WHAT YOU WILL DO: Decide whether each of these statements agrees with the Zulip thread below, replying yes or no to each and quoting the deciding words exactly. 1. Kent Van Vels believes that the specific result is absent from mathlib. 2. Ruben Van de Velde advises taking out h1. 3. According to Ruben Van de Velde, using have rather than let keeps the sameness of the instance visible to lean.

EXTRACT:

◆ ◆ ◆ ◆

Zulip Chat Archive

Stream: new members

Topic: How to use theorems in the general case to the specific...

Kent Van Vels (Jan 03 2025 at 22:47):

If I have proven something about a BooleanAlgebra, say, what is the proper leverage that proof for a special case of Set X. Where we know that the structure on Set X is a Boolean Algebra. What follows in a MWE. I know the specific result is actually in mathlib, so I know I can just use that. I am interested in the correct way to do this in general.

import Mathlib.Tactic
--set_option pp.explicit true

variable {X Y: Type*} [BooleanAlgebra X] (A : X) (AA : Set Y)

theorem T_for_BAlg : Aᶜ = ⊤  ↔ A = ⊥ := compl_eq_top

theorem T_for_set : AAᶜ = Set.univ ↔ AA = ∅ := by
  have h1 : BooleanAlgebra (Set Y) := Set.instBooleanAlgebraSet
  have h2 := T_for_BAlg AA
  rw [←Set.top_eq_univ,←Set.bot_eq_empty]
  exact h2 --doesn't work

If one uncomments the `(set_option pp.explicit true) line, then the goal is shown to be definitionally unequal to h2 but it seems like it should be. Any help is appreciated.

Ruben Van de Velde (Jan 03 2025 at 22:51):

Remove the h1

Ruben Van de Velde (Jan 03 2025 at 22:52):

It's redundant (finding the instance is lean's job), and by using have rather than let, lean can no longer see that it's actually the same instance that comes up in Set.bot_eq_empty and friends

Kent Van Vels (Jan 03 2025 at 22:54):

Ok, that makes sense. I thought that I tried it without my h2 line before. Thanks for the help.

◆ ◆ ◆ ◆

RECORD EXCERPTS:

| Set | Defects | Their E_f against the pure elements (eV) | Sum (eV) | For each defect (eV) |
|---|---|---|---|---|
| Sn–Pb exchange | Sn-on-Pb antisite, Pb-on-Sn antisite | (0.16) + (−0.21) | −0.06 ± 0.01 | −0.03 |
| Sn Frenkel pair | Sn vacancy, Sn interstitial | (0.19) + (0.94) | 1.13 ± 0.36 | 0.57 |
| Pb Frenkel pair | Pb vacancy, Pb interstitial | (0.40) + (0.78) | 1.18 ± 0.44 | 0.59 |
| Schottky set | C vacancy, 4 × O vacancy, Pb vacancy, 5 × Sn vacancy | (0.58) + 4 × (3.54) + (0.40) + 5 × (0.19), with 11 atoms returned to the crystal at −0.823 each | 7.04 ± 2.03 | 0.64 |
| O Frenkel pair | O vacancy, O interstitial | (3.54) + (−2.18) | 1.36 ± 0.18 | 0.68 |
| Sn–C exchange | Sn-on-C antisite, C-on-Sn antisite | (−0.37) + (2.44) | 2.07 ± 0.37 | 1.03 |
| Pb–C exchange | Pb-on-C antisite, C-on-Pb antisite | (0.04) + (2.96) | 3.00 ± 0.64 | 1.50 |
| C Frenkel pair | C vacancy, C interstitial | (0.58) + (3.07) | 3.65 ± 0.78 | 1.82 |
| C–O exchange | C-on-O antisite, O-on-C antisite | (5.24) + (1.10) | 6.34 ± 0.56 | 3.17 |

### Limits

The supercell has 88 atoms, and no larger one was tried. Each kind was calculated on one site, from one start. Clusters and impurities are left out, so the cheapest defect is only that among defects of single atoms. The crystal has covalent C–O bonds, so a defect of a whole bonded group, which wasn't tried, could be cheaper. In 2 of the states that count the energy had nearly stopped falling, but a force of over 0.1 eV/Å was left. The error bars cover the k-points, and the unfinished relaxation, and leave out the cell's size, the functional and any lower minimum that no start found.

◆ ◆ ◆ ◆

EXERCISE SOLUTION:
1. No: "I know the specific result is actually in mathlib"
2. Yes: "Remove the h1"
3. No: "by using have rather than let, lean can no longer see that it's actually the same instance"